= Your goal =
Only one stretch of the data below should be repeated: the lines from the line containing "GaAlNAs (space group" through the line containing "PdSeS (space group", inclusive, exactly as they are.

= Data section =
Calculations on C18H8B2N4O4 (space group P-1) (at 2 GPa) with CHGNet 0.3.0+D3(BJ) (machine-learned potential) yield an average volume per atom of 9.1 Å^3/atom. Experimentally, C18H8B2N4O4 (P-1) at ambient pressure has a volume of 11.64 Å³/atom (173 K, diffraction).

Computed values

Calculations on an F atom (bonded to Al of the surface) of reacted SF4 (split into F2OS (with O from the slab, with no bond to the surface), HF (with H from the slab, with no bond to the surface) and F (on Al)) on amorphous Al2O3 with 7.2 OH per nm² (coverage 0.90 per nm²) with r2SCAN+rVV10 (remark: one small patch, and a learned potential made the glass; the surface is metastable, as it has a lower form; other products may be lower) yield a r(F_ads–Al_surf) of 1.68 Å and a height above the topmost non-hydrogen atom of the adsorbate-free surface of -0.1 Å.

---

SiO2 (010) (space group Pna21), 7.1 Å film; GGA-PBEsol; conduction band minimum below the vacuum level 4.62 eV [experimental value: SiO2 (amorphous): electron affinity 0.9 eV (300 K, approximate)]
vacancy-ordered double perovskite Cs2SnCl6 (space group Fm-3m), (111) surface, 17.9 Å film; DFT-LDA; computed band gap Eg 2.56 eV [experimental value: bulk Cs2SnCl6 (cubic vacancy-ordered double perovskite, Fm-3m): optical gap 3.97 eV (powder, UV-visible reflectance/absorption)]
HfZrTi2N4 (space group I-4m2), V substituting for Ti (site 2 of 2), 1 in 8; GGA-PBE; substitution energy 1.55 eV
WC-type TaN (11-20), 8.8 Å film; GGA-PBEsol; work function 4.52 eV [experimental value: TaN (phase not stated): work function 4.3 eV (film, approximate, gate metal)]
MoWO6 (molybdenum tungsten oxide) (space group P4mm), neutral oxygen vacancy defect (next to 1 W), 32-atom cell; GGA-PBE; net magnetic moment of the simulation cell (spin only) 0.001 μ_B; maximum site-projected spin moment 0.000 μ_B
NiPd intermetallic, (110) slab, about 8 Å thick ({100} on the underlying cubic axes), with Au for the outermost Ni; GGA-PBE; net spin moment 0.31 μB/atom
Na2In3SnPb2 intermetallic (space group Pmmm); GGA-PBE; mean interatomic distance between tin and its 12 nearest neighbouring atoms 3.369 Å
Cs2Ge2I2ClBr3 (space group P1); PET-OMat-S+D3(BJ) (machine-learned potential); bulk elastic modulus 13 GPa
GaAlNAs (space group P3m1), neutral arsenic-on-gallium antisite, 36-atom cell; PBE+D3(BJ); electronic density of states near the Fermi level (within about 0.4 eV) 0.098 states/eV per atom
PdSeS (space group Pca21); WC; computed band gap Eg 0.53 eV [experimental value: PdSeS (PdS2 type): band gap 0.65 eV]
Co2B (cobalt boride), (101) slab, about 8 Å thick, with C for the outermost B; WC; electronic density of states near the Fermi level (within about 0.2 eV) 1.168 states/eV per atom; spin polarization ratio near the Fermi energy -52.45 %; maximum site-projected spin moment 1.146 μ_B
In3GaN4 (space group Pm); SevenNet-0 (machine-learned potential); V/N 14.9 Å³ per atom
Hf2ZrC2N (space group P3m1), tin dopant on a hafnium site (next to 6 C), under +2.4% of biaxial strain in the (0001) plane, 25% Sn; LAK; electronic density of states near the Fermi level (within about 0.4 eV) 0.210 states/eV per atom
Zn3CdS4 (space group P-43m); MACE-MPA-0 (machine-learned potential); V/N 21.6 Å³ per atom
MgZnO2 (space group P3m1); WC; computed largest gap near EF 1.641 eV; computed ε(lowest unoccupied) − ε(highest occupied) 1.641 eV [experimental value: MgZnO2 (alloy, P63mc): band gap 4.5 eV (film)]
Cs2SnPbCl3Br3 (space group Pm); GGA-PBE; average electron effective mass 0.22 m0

= Answer =
GaAlNAs (space group P3m1), neutral arsenic-on-gallium antisite, 36-atom cell; PBE+D3(BJ); electronic density of states near the Fermi level (within about 0.4 eV) 0.098 states/eV per atom
PdSeS (space group Pca21); WC; computed band gap Eg 0.53 eV [experimental value: PdSeS (PdS2 type): band gap 0.65 eV]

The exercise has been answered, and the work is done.